This report is supported by the Canada Fund for Local Initiatives
October 25, 2023
By Jamaima Afridi
TORKHAM
Despite multiple appeals by humanitarian groups across the country and abroad, the interim government of Pakistan continues to proceed with the deportation of over one million illegal migrants, most of whom are Afghan, by November 1. While many families are making the voluntary journey back to Afghanistan via the Torkham and Chaman borders, they have been barred from taking any goods including livestock (which have been categorized as “prohibited items” by the Pakistani authorities) with them.
Fauzia is a widow and owns some cattle that she is not allowed to take with her across the Torkham border. Her children, who are very attached to their animals, do not want her to give them away. Fauzia says that she is quite literally at crossroads, and is having a hard time selling off her cattle in order to secure some finances before heading back to Afghanistan.
“I wanted to sell my goats but my children began crying. Our neighbour told us they could not purchase them as it would hurt my children. My neighbours were kind, they did not take any rent from me as they said that my children were without a father,” she relates. “But now we are helpless. We have no one in Afghanistan, so we are going with our relatives.”
Among the returning Afghans is a family that survived the floods and are now forced to return to Afghanistan. Safina tells Voicepk.net that problems keep mounting for them and now they do not know what to do when they finally return.
“We lived in Sardaryab. Everything of ours was washed away about eight months ago in a flood, including our cards and tazkira (Afghan identity card). We do not have any documentation,” she says. She narrates that they went to Punjab where their stay was extremely difficult due to their status as aliens. “I have made a few handicrafts with different fabrics, but they are all stuck at the border.”
She says that her husband does business with junk materials, but now that they are all heading for Afghanistan, they have to start from scratch.
“My husband will see what we can do. Maybe he will buy a handcart? We have no relative there, nor a home.”
Zeba Bibi, who has been living in Pakistan for the past 40 years sans any documents.
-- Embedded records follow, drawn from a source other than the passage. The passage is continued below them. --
Relaxed structures: Re(0001) on Ti-ended PbTiO3(100) (tetragonal perovskite structure)

The metal film is strained to fit the substrate, and the learned potential PET-MAD placed it. DFT then relaxed the substrate's upper half and the film's two nearest planes, with the rest of the film rigid.

The substrate's slab alone (36 O, 12 Pb and 12 Ti atoms), relaxed in r2SCAN+rVV10:
60
Lattice="3.8744 4.215 0 -7.7487 8.43 0 0 0 29.634" pbc="T T F"
O -1.937 2.619 5.501
O 1.937 2.619 5.501
Pb -0.003 3.999 5.5
O -5.811 6.834 5.501
O -1.937 6.834 5.501
Pb -3.878 8.214 5.5
Pb -0.003 8.214 5.5
Pb -3.878 12.429 5.5
Ti -1.937 2.232 7.343
Ti 1.937 2.232 7.343
O -1.935 4.669 7.339
O 1.939 4.669 7.339
Ti -5.812 6.447 7.343
Ti -1.937 6.447 7.343
O -5.81 8.884 7.339
O -1.935 8.884 7.339
O 0 2.63 7.377
O -3.874 6.845 7.377
O 0 6.845 7.377
O -3.874 11.06 7.377
O -1.937 2.609 9.332
O 1.937 2.609 9.332
Pb 0 4.192 9.332
O -5.812 6.824 9.332
O -1.937 6.824 9.332
Pb -3.874 8.407 9.332
Pb 0 8.407 9.332
Pb -3.874 12.622 9.332
Ti -1.937 2.258 11.228
Ti 1.937 2.258 11.228
Ti -5.812 6.473 11.228
Ti -1.937 6.473 11.228
O 0 2.618 11.263
O -1.937 4.713 11.259
O 1.937 4.713 11.259
O -3.874 6.833 11.263
O 0 6.833 11.263
O -5.811 8.928 11.259
O -1.937 8.928 11.259
O -3.874 11.048 11.263
O -1.937 2.588 13.215
O 1.937 2.588 13.215
O -5.812 6.803 13.215
O -1.937 6.803 13.215
Pb 0 0.068 13.357
Pb -3.874 4.282 13.357
Pb 0 4.282 13.357
Pb -3.874 8.497 13.357
Ti -1.937 2.282 15.017
Ti 1.937 2.282 15.017
Ti -5.811 6.497 15.017
Ti -1.937 6.497 15.017
O -1.937 4.741 15.07
O 1.937 4.742 15.07
O -5.812 8.957 15.07
O -1.937 8.957 15.07
O 0 2.599 15.217
O -3.874 6.814 15.217
O 0 6.814 15.217
O -3.874 11.029 15.217

The strained film alone (40 Re atoms), relaxed in r2SCAN+rVV10:
40
Lattice="3.8744 4.215 0 -7.7487 8.43 0 0 0 29.634" pbc="T T F"
Re 0.898 2.938 17.589
Re -1.814 3.36 17.59
Re 2.835 5.046 17.589
Re 0.123 5.467 17.59
Re -2.589 5.889 17.589
Re -5.301 6.31 17.59
Re -0.652 7.996 17.589
Re -3.364 8.418 17.589
Re -6.076 8.839 17.589
Re -4.139 10.947 17.589
Re 0.482 1.388 19.687
Re 2.419 3.495 19.687
Re -0.293 3.917 19.687
Re -3.005 4.338 19.687
Re 1.644 6.024 19.687
Re -1.068 6.446 19.687
Re -3.78 6.867 19.687
Re -6.492 7.289 19.687
Re -1.843 8.975 19.687
Re -4.555 9.396 19.687
Re 0.913 2.918 21.978
Re -1.799 3.339 21.978
Re 2.85 5.025 21.978
Re 0.138 5.447 21.978
Re -2.574 5.868 21.978
Re -5.286 6.29 21.978
Re -0.637 7.976 21.978
Re -3.349 8.397 21.978
Re -6.061 8.819 21.978
Re -4.124 10.926 21.978
Re 0.525 1.372 24.203
Re 2.462 3.48 24.203
Re -0.25 3.901 24.203
Re -2.962 4.323 24.203
Re 1.687 6.009 24.203
Re -1.025 6.43 24.203
Re -3.737 6.852 24.203
Re -6.449 7.273 24.203
Re -1.8 8.959 24.203
Re -4.512 9.381 24.203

She laments that her children, who were born in raised in Pakistan, will be uprooted and forced to resettle in a foreign country.
“We have lived here for 40 years. My children were born and brought up here. They are not happy to leave Pakistan because they consider it their homeland, and going to Afghanistan feels like going to a different country.”
She says that the interim government is destroying their homes in a bid to force them to leave, and the treatment being meted out to them at border crossings by the authorities is also extremely demoralizing.
“We have been at the border since six in the morning, and now it is noon. If they are forcing us out, at least give us proper passage. We are being corralled through a narrow corridor like animals, and the women, elderly and every other Afghan are being disrespected by the police and Frontier Corps,” she says.
Chief Commissioner for Afghan Refugees in Pakistan Abbas Khan says that the government is adamant on deportations as there have never been such a large influx of undocumented Afghans as in the past few years. He added that the according to the Government of Pakistan, Afghanistan’s security and economy have stabilized which is why there is no longer any reason for Afghan migrants to stay in Pakistan.
Meanwhile, the United Nations High Commissioner for Refugees (UNHCR) and the International Organization for Migration (IOM) are appealing to Pakistan to extend protection to Afghan nationals who came to Pakistan due to threats to their lives, which may be exacerbated upon their return to Afghanistan.